IATI website project: take a first look

  • May 8, 2018

This post has been written by Kate Hughes, IATI’s Technical Delivery Manager at Development Initiatives.

It has been roughly a month since my last update to the IATI community about the technical team’s progress on the website project. We have worked hard on another two sprints and are excited to share our alpha version of the website with you.

We are on track to deliver our new website at the Members’ Assembly (10-11 July, Copenhagen).

Alpha release – view now

The purpose of releasing our alpha is to show the community progress so far in three areas; the design that has been chosen, the style of the new copy, and the technical development of the site.

Help me explain IATI!

For the scope of the first release, we have prioritised building a new About section. From the project’s user research, we know it can often be difficult to gain a basic understanding of IATI.
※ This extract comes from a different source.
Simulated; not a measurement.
{"stack_from_the_bottom_up": "W(110) | about 7.5 C atoms per nm² | Cu(111)", "subject": "The electrical resistance and the adhesion of a join that holds foreign atoms, such as an etch, a precursor or the air leaves, as at the floor of a via in a chip's wiring.", "series": ["W(110) | about 7.5 C atoms per nm² | another conductor (what changes is that conductor, and with it the match of the lattices)", "Cu(111) | about 7.5 C atoms per nm² | another conductor (what changes is that conductor, and with it the match of the lattices)", "About 7.5 foreign atoms per nm² between W(110) and Cu(111) (what changes is their element)"], "method": {"structure": "Plane-wave PAW r²SCAN in our DFT code, at 0 K, with a smooth cutoff centred on 450 eV and no spin–orbit coupling. The slab has 165 atoms and 100 Å², with vacuum beyond it and a dipole correction. Its crystals share one plane lattice, at which each bulk was relaxed along the normal. Each lead's outer planes keep that bulk's spacing, and the upper ones move as one block. The rest was relaxed with 10 k-points in the plane and 0.2 eV of Gaussian smearing, without spin.", "search": "The learned potentials PET-MAD-XS and PET-MAD proposed forms, in 2,340 relaxations and short anneals. Those varied each crystal's translation and twin, the foreign atoms' places, and the number of each lead's atoms at its face (by whole formula units), which come from or go to its bulk. The first, independent searches ended 0.00, 0.01, 0.07 and 0.13 J/m² over PET-MAD's lowest, and others went on from their forms, so a lower one may well exist. r²SCAN relaxed 12 forms, and its lowest is given. The faces, their orientation and the repeat were chosen, and the foreign atoms were kept at the join and from forming a gas's molecules, so their loss wasn't tried.", "resistance": "Landauer transmission at zero bias between two semi-infinite perfect crystals, from plane-wave PAW DFT in our DFT code, in r²SCAN, PBEsol, LAK (the meta-GGA of Lebeda, Aschebrock and Kümmel) and PBEsol+SOC (with spin–orbit coupling), all on one structure. The junction's potential comes from a slab of 325 atoms, with about 15 Å or more of each crystal, k-points that span 38 Å or more, a Gaussian smearing of 0.1 eV and no search for lower electronic states. Each crystal's potential comes from a bulk run of its own. The plane waves fade out smoothly around 450 eV in r²SCAN, 390 eV in PBEsol, 570 eV in LAK and 390 eV in PBEsol+SOC. The conductance per area, G, is averaged over the electrons' energies at 300 K, with the atoms at rest, and is summed over 62 inequivalent k-points in r²SCAN, on a fixed mesh of 12×10. With G₁ and G₂ the perfect crystals' ballistic conductances, the specific resistance is 1/G − (1/G₁ + 1/G₂)/2, a formula that takes the arriving electrons' directions to be randomised. 1 fΩ m² is 10⁻¹⁵ Ω m².", "adhesion": "The work of separation is the least that was found for a cut at the join, with the foreign atoms free to take any place on either face, so a fast crack may need more. The leads' atoms only relax after each such move, though that can rebuild a face. None comes from or goes to the bulk on parting, so the faces keep any vacancies of the join. The potentials relaxed 700 partings, and r²SCAN their best 4. Those came from two independent searches, whose works differed by 0.04 J/m² (1.4%). They tried other places for the foreign atoms only in cuts that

To uncover the specific problems, we worked with digital agency The Happy Seven who produced a detailed content audit of every page on our current aidtransparency.net site. We reviewed existing pages to look at aspects such the page purpose, reading ease score, average words per sentence and of course google analytics.

The audit has helped inform the creation of a new style guide to write web content, which we hope has significantly improved the way we talk about IATI.

Design

We worked with UX agency fffunction who produced a new simple, clean look for our web pages using IATI’s new brand, including the new logo and colours:

IATI banner

As you’ll notice, we are still working on sourcing photographs for the whole site and have not uploaded all historic documents (for example minutes of meetings). There are also a few pages where the links are missing to other sections of the site that we are still to build.

Currently there are still some bugs for viewing across browser and across device. Once we’ve built out the website in full we will carry out detailed testing to ensure that the experience is more consistent.

We really want your feedback so there is a link to an online survey on the site with a few questions that we’d love you to answer if you have the time.

What’s next?

The technical team have been busy producing new publisher guidance, that we are about to test with organisations publishing data to the IATI Standard for the first time.